[erlang-questions] An answer: how does SASL know that a process died?

Thu Oct 31 11:27:33 CET 2013

Hi,

TLDR: Whenever an Erlang process dies an abnormal death, there's some
      code deep in the VM which sends an unstructured message to
      error_logger about the death. This was surprising to me.

The Question
------------

I was going to ask "where does this 'ERROR REPORT' message come from?":

   ~ >erl -boot start_sasl
   Erlang R15B03 (erts-5.9.3.1)...
   ...
   1> spawn(fun() -> 3 = 9 end).
   <0.42.0>
   2>
   =ERROR REPORT==== 31-Oct-2013::10:51:47 ===
   Error in process <0.42.0> with exit value: {{badmatch,9},[{erl_eval,expr,3,[]}]}

But before asking, I dug out the answer myself. So this post is a
question with the answer supplied. Hope someone's interested.
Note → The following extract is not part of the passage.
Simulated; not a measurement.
{"material": "amorphous SiO₂/largely crystalline HfO₂ with an oxide layer of Sn", "family": "dipole layers between amorphous silica and largely crystalline hafnia", "design": {"dopant": "Sn", "codopant": null, "share": 50}, "added_cations_1e14_per_cm2": {"Sn": 7.26}, "method": "Learned potentials made this structure. NEP89 quenched the two films, and PET-MAD relaxed them, and then, with every mass set to 25 u, melted the middle of the stack at 5000 K, held it at 3200 K for 4.5 ps, cooled it to 1400 K in 9 ps and then to 100 K, and relaxed it. r²SCAN at 500 eV (PAW, Γ point, dipole correction) then relaxed it for up to 12 steps, towards 0.12 eV/Å. Atoms tagged 0 stayed where the potentials put them, and those tagged 2 moved as one body. The undoped stacks' and crystalline oxides' values were calculated beforehand in the DFT code, with the same PAW files. A threshold shift is the vacuum step of a blank, which is the same stack with a layer of HfO₂, less this stack's.", "check_against_measurements": "This method missed its check: for six elements, differences between mean shifts were 0.32 V off, where 0.25 was allowed and predicting no change gives 0.44. That supports a large change's direction, and not its size. The other quantities are unchecked. No measured shift was compared for Sn.", "limits": "There is no silicon channel, gate metal or fixed charge, and the layer was put at the interface by hand. The potentials have no explicit long-range electrostatics. PET-MAD's energies favour large dipoles more than r²SCAN's do, so it probably exaggerates differences between layers. The slab's free faces can set its gap. The melt's height is fixed by an assumed volume for each oxide, which the added thickness mostly repeats.", "note": "This is one small glass. Its step scatters from glass to glass by 0.6 to 1.2 V, depending on the layer, so only the mean of many is a prediction. A state's shares are as the DFT code divides it among the atoms, and another division would give other shares.", "zero_of_the_shifts": "The blank only adds HfO₂ to HfO₂, which should shift nothing, yet its vacuum step lies 0.26 ± 0.05 V from that of the stack with no layer, for an unknown cause. So the zero of these shifts is unsure by about that much, and those from the blank were mostly more negative than the measured ones. This layer's mean shift is negative from the blank and positive from the stack with no layer, so the calculation doesn't show which way it moves a threshold.", "threshold_shift_of_all_cells_V": {"mean": -0.005, "standard_error": 0.066, "cells": 121, "mean_from_the_stack_with_no_layer": 0.246}, "r2SCAN": {"vacuum_step_hafnia_less_silica_eV": -1.338, "slab_gap_eV": 2.687, "highest_filled_state_shares": {"O": 0.95, "Si": 0.0, "Hf": 0.05, "Sn": 0.0}, "lowest_empty_state_shares": {"O": 0.58, "Si": 0.03, "Hf": 0.04, "Sn": 0.35}, "threshold_shift_V": 0.043, "largest_force_left_eV_per_angstrom": 0.099, "dopants": {"Sn": {"effective_coordination_number": 5.13, "oxygen_bond_angstrom": 2.049, "share_of_its_oxygens_on_Si": 0.39, "share_of_its_oxygens_on_Hf": 0.46}}, "Si_O_Si_bridges": 43, "oxygens_on_one_Si": 10, "O_O_bonds": 0}, "structure_from_the_learned_potentials": {"cell_angstrom": [10.5, 10.5, 29.0], "elements": "O O Si O O O O Si O O O Si O O O Si O Si Si O O O O O O O Si O Si Si O O O Si O O Si O Si O Si O O O O Si O O Si O Si O O O O Si O O Si O O Si Si O O Si Si O Si Si O O O O Hf O O O O O O O O O Hf Hf O Hf Hf O O Hf O Hf O O O Hf O Hf Hf O O O O O O Hf Hf O O O Hf Hf O O Hf O Hf O O Hf O O O Hf O O O O Hf Hf O Hf O O O Hf O O O O Hf Hf Sn Sn O O O O O O O O O O O O Sn O O O Sn Sn O Sn Sn Sn", "tags": "100010011000011001001011001001101010111110011001111100111000010011110011221211122212221211122112112121212221221112121211222212211112221121112121111111111111111111111111", "positions_angstrom": [[6.529, 8.846, 9.782], [10.329, 9.98, 5.312], [3.38, 1.358, 6.015], [6.757, 5.049, 8.209], [0.626, 9.308, 9.858], [6.169, 8.656, 5.512], [4.841, 9.188, 7.694], [9.581, 9.107, 12.904], [10.349, 2.35, 13.08], [3.032, 5.545, 5.087], [8.821, 7.913, 5.388], [7.364, 7.682, 6.055], [7.902, 3.769, 6.24], [9.193, 7.523, 9.743], [2.839, 2.674, 13.141], [0.332, 0.782, 6.13], [10.494, 8.426, 7.42], [4.21, 2.023, 9.07], [10.331, 9.633, 8.51], [9.469, 2.91, 8.236], [9.332, 4.218, 10.705], [4.723, 3.605, 8.836], [4.162, 6.172, 8.878], [5.06, 0.621, 9.425], [10.488, 4.592, 6.532], [1.016, 7.548, 5.121], [10.23, 3.359, 9.636], [3.54, 8.05, 5.749], [9.413, 3.357, 6.676], [3.302, 7.058, 10.013], [10.385, 5.013, 13.046], [0.295, 0.471, 7.734], [9.677, 10.495, 12.061], [10.304, 8.426, 5.79], [1.628, 7.013, 10.044], [1.853, 0.997, 5.695], [2.318, 1.323, 13.893], [3.694, 6.279, 11.37], [4.037, 2.524, 12.016], [8.071, 3.48, 12.967], [0.23, 1.248, 11.986], [9.912, 2.078, 5.808], [6.963, 6.157, 5.752], [6.002, 5.441, 10.58], [0.874, 4.4, 9.007], [3.625, 4.202, 5.853], [1.872, 6.428, 7.252], [1.369, 1.892, 15.138], [7.953, 8.453, 9.064], [3.884, 8.598, 9.981], [5.39, 5.064, 9.117], [1.601, 0.542, 12.65], [3.558, 1.579, 7.622], [3.666, 2.724, 5.164], [4.745, 3.974, 12.181], [5.087, 9.48, 9.26], [4.886, 1.183, 12.352], [4.324, 0.111, 5.548], [2.386, 6.914, 5.769], [5.187, 4.408, 6.22], [7.48, 7.823, 7.655], [0.227, 7.809, 10.384], [4.714, 9.126, 6.093], [2.556, 3.998, 7.076], [10.388, 7.862, 11.983], [8.918, 4.642, 12.24], [5.027, 5.525, 11.876], [3.437, 2.28, 10.502], [6.7, 4.818, 6.598], [1.29, 4.928, 7.488], [9.245, 3.641, 15.696], [8.746, 9.847, 8.817], [6.427, 5.757, 23.849], [1.177, 8.511, 22.088], [4.706, 5.648, 19.645], [1.169, 5.784, 21.897], [4.787, 9.229, 18.099], [8.385, 4.643, 18.228], [6.508, 4.574, 20.247], [4.681, 8.513, 22.076], [4.679, 0.538, 21.891], [6.427, 0.507, 23.844], [1.446, 8.287, 19.143], [2.924, 5.759, 23.843], [9.93, 9.631, 22.386], [8.175, 1.794, 23.481], [2.891, 4.949, 20.251], [8.176, 7.043, 23.478], [1.144, 0.019, 19.681], [0.82, 1.904, 19.369], [5.523, 2.718, 14.491], [4.677, 1.796, 23.475], [4.676, 3.262, 22.086], [4.794, 0.286, 19.648], [9.817, 9.977, 20.219], [9.927, 8.196, 23.913], [1.869, 10.451, 17.66], [8.062, 0.389, 19.701], [6.425, 8.198, 23.9], [2.879, 8.573, 17.789], [4.677, 7.048, 23.47], [6.911, 7.394, 15.946], [6.425, 2.948, 23.91], [8.669, 2.168, 18.848], [1.173, 3.259, 22.085], [9.924, 5.754, 23.849], [8.183, 8.508, 22.088], [6.725, 8.34, 17.792], [9.922, 4.378, 22.378], [9.923, 2.946, 23.906], [6.456, 9.694, 20.266], [9.797, 7.139, 20.266], [8.23, 6.098, 19.776], [2.923, 4.379, 22.378], [9.275, 6.588, 14.926], [2.93, 8.198, 23.9], [8.36, 5.791, 16.46], [9.93, 0.506, 23.857], [10.278, 3.437, 18.66], [3.026, 9.985, 20.256], [2.924, 2.947, 23.905], [2.93, 9.63, 22.375], [8.182, 0.532, 21.9], [4.678, 5.783, 21.893], [9.992, 4.575, 20.268], [1.175, 1.794, 23.477], [2.931, 0.506, 23.842], [6.321, 1.669, 19.762], [5.45, 6.451, 13.2], [7.724, 9.972, 17.978], [6.836, 3.225, 18.651], [6.427, 4.379, 22.38], [8.173, 3.255, 22.086], [1.174, 7.045, 23.477], [4.005, 1.541, 18.325], [1.28, 3.346, 17.283], [8.174, 5.782, 21.896], [1.06, 6.413, 19.864], [6.292, 7.031, 19.367], [5.203, 8.98, 14.351], [1.172, 0.536, 21.896], [2.376, 7.197, 13.327], [6.433, 9.631, 22.375], [2.378, 5.204, 16.888], [7.581, 2.741, 14.742], [5.245, 4.132, 15.917], [1.247, 5.288, 15.218], [8.411, 7.15, 17.966], [8.076, 6.012, 12.352], [2.533, 7.819, 16.036], [3.446, 0.628, 14.868], [3.415, 3.483, 16.312], [5.278, 4.556, 18.017], [8.029, 8.708, 13.108], [3.359, 6.576, 18.313], [7.325, 0.758, 14.57], [0.003, 8.86, 14.205], [0.703, 5.542, 18.099], [0.563, 6.901, 13.977], [6.971, 4.99, 15.191], [6.743, 2.852, 16.71], [0.238, 2.013, 10.507], [3.9, 7.479, 14.507], [7.329, 7.035, 13.899], [4.107, 5.804, 15.642], [2.54, 1.765, 16.998], [5.402, 0.528, 14.153], [0.349, 3.599, 14.513]]}, "structure_after_r2SCAN": {"cell_angstrom": [10.5, 10.5, 29.0], "elements": "O O Si O O O O Si O O O Si O O O Si O Si Si O O O O O O O Si O Si Si O O O Si O O Si O Si O Si O O O O Si O O Si O Si O O O O Si O O Si O O Si Si O O Si Si O Si Si O O O O Hf O O O O O O O O O Hf Hf O Hf Hf O O Hf O Hf O O O Hf O Hf Hf O O O O O O Hf Hf O O O Hf Hf O O Hf O Hf O O Hf O O O Hf O O O O Hf Hf O Hf O O O Hf O O O O Hf Hf Sn Sn O O O O O O O O O O O O Sn O O O Sn Sn O Sn Sn Sn", "tags": "100010011000011001001011001001101010111110011001111100111000010011110011221211122212221211122112112121212221221112121211222212211112221121112121111111111111111111111111", "positions_angstrom": [[6.522, 8.857, 9.777], [10.329, 9.98, 5.312], [3.38, 1.358, 6.015], [6.757, 5.049, 8.209], [0.628, 9.313, 9.853], [6.169, 8.656, 5.512], [4.841, 9.188, 7.694], [9.537, 9.135, 12.828], [10.194, 2.306, 13.054], [3.032, 5.545, 5.087], [8.821, 7.913, 5.388], [7.364, 7.682, 6.055], [7.902, 3.769, 6.24], [9.19, 7.529, 9.715], [2.753, 2.719, 13.053], [0.332, 0.782, 6.13], [10.494, 8.426, 7.42], [4.2, 2.026, 9.055], [10.331, 9.633, 8.51], [9.469, 2.91, 8.236], [9.285, 4.27, 10.595], [4.723, 3.605, 8.836], [4.158, 6.185, 8.824], [5.042, 0.623, 9.43], [10.488, 4.592, 6.532], [1.016, 7.548, 5.121], [10.227, 3.388, 9.607], [3.54, 8.05, 5.749], [9.413, 3.357, 6.676], [3.278, 7.051, 9.962], [10.355, 5.025, 12.9], [0.295, 0.471, 7.734], [9.63, 10.494, 11.948], [10.304, 8.426, 5.79], [1.606, 7.01, 9.984], [1.853, 0.997, 5.695], [2.275, 1.343, 13.804], [3.618, 6.213, 11.3], [3.955, 2.541, 11.937], [7.98, 3.554, 12.805], [0.16, 1.258, 11.932], [9.912, 2.078, 5.808], [6.963, 6.157, 5.752], [5.979, 5.465, 10.54], [0.887, 4.409, 9.001], [3.625, 4.202, 5.853], [1.872, 6.428, 7.252], [1.322, 1.914, 15.03], [7.944, 8.462, 9.057], [3.881, 8.582, 9.981], [5.375, 5.071, 9.082], [1.544, 0.572, 12.572], [3.558, 1.579, 7.622], [3.666, 2.724, 5.164], [4.713, 3.96, 12.105], [5.077, 9.482, 9.259], [4.746, 1.161, 12.257], [4.324, 0.111, 5.548], [2.386, 6.914, 5.769], [5.187, 4.408, 6.22], [7.48, 7.823, 7.655], [0.22, 7.806, 10.343], [4.714, 9.126, 6.093], [2.556, 3.998, 7.076], [10.365, 7.865, 11.939], [8.876, 4.701, 12.116], [4.975, 5.511, 11.803], [3.351, 2.3, 10.432], [6.7, 4.818, 6.598], [1.29, 4.928, 7.488], [9.237, 3.682, 15.539], [8.744, 9.851, 8.811], [6.442, 5.761, 23.617], [1.192, 8.515, 21.856], [4.718, 5.652, 19.426], [1.184, 5.788, 21.665], [4.794, 9.264, 17.863], [8.391, 4.638, 18.026], [6.521, 4.565, 20.024], [4.696, 8.517, 21.845], [4.695, 0.542, 21.66], [6.443, 0.511, 23.612], [1.448, 8.305, 18.933], [2.94, 5.763, 23.611], [9.945, 9.635, 22.154], [8.19, 1.798, 23.25], [2.899, 4.942, 20.002], [8.191, 7.047, 23.247], [1.156, 0.025, 19.467], [0.835, 1.907, 19.117], [5.502, 2.711, 14.325], [4.692, 1.8, 23.243], [4.691, 3.266, 21.854], [4.808, 0.292, 19.429], [9.834, 9.985, 19.99], [9.942, 8.2, 23.682], [1.885, 10.462, 17.446], [8.084, 0.384, 19.465], [6.44, 8.203, 23.669], [2.885, 8.586, 17.593], [4.692, 7.052, 23.238], [6.865, 7.407, 15.762], [6.44, 2.952, 23.678], [8.679, 2.164, 18.626], [1.188, 3.263, 21.854], [9.939, 5.758, 23.617], [8.198, 8.512, 21.856], [6.719, 8.361, 17.604], [9.937, 4.382, 22.147], [9.939, 2.95, 23.674], [6.472, 9.685, 20.018], [9.791, 7.145, 20.036], [8.221, 6.104, 19.564], [2.939, 4.383, 22.147], [9.264, 6.604, 14.769], [2.945, 8.202, 23.668], [8.344, 5.784, 16.278], [9.945, 0.51, 23.626], [10.27, 3.446, 18.443], [3.046, 9.978, 20.025], [2.94, 2.952, 23.674], [2.945, 9.635, 22.143], [8.198, 0.536, 21.669], [4.693, 5.787, 21.661], [10.016, 4.581, 20.043], [1.19, 1.799, 23.246], [2.946, 0.511, 23.611], [6.346, 1.655, 19.541], [5.415, 6.485, 13.075], [7.769, 9.962, 17.745], [6.856, 3.215, 18.448], [6.442, 4.384, 22.148], [8.188, 3.259, 21.854], [1.189, 7.049, 23.246], [4.015, 1.575, 18.131], [1.294, 3.398, 17.101], [8.189, 5.786, 21.665], [1.048, 6.436, 19.649], [6.282, 7.038, 19.178], [5.144, 9.021, 14.201], [1.188, 0.54, 21.665], [2.335, 7.33, 13.169], [6.449, 9.635, 22.143], [2.382, 5.24, 16.702], [7.575, 2.756, 14.566], [5.237, 4.132, 15.742], [1.262, 5.312, 15.023], [8.382, 7.147, 17.763], [8.065, 6.086, 12.218], [2.484, 7.776, 15.87], [3.418, 0.673, 14.771], [3.408, 3.505, 16.14], [5.314, 4.566, 17.799], [7.981, 8.745, 12.992], [3.4, 6.607, 18.107], [7.313, 0.775, 14.354], [-0.051, 8.907, 14.133], [0.685, 5.596, 17.872], [0.548, 6.955, 13.848], [6.949, 4.999, 15.017], [6.749, 2.832, 16.51], [0.225, 2.062, 10.49], [3.874, 7.495, 14.346], [7.297, 7.065, 13.757], [4.097, 5.803, 15.435], [2.524, 1.798, 16.846], [5.372, 0.556, 14.031], [0.341, 3.631, 14.361]]}, "run_times": ["melt and quench of 2 cells with the learned potential PET-MAD, 64 runs (168 atoms): 2,210 to 6,397 s each on 4 vCPUs (AMD EPYC, Intel Xeon).", "r²SCAN relaxation, 126 runs (168 atoms): 108 to 1,826 s each on 16 vCPUs (AMD EPYC, Intel Xeon).", "HSE06 single point, 4 runs (168 atoms): 455 to 894 s each on 16 vCPUs (AMD EPYC, Intel Xeon)."]}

Anyway, this "Error in process <0.42.0>" message, how can that
possibly work?

Impossible answers
------------------

No Erlang process is linked to <0.42.0>---I used plain spawn()---so it
can't work through links.

No Erlang process is monitoring <0.42.0>, so that's out too.

I even checked that there's no tracing on. There isn't.

I can't find anything in the 'Barklund Draft' which says that abnormal
process death should give information to another process through any
other mechanism. So, this is a top secret part of Erlang, available
only to helmeted, blonde, bearded eaters of rotten fish.

The actual answer
-----------------

Deep in "beam_emu.c", there's terminate_proc(). Here's what it does:

   erts_dsprintf_buf_t *dsbufp = erts_create_logger_dsbuf();
   erts_dsprintf(dsbufp, "Error in process %T ", c_p->id);
   erts_dsprintf(dsbufp,"with exit value: %0.*T\n", display_items, Value);
   erts_send_error_to_logger(c_p->group_leader, dsbufp);

So, the exit value term, i.e. {badmatch, 9} and the stack trace is
turned into a string (!) and then sent to the process registered as
'error_logger'.

It seems OTP invaded the Erlang VM a bit... The other times I've seen
the VM send messages to the error logger, it's because something's on
fire, e.g. distribution has gone nuts. Not something mundane like a
process dying. Seems like a quick hack left over from long ago.

The fix
-------

If you implement your own error_logger, it's tempting to match these
messages so you can do things with them---you might want to format
them differently, or someone might have a burning need to translate
them to Maori---but this is unpalatable because the message comes as a
string.

That leaves the approach taken by proc_lib:spawn(), which is to wrap
the spawned code in a 'try', which means the VM never gets its fingers
on that crash. And that then gets you back to what I expected: if I
spawn() a process, I want it to just die quietly, even if it
crashes. Shame that's not the default.

Matt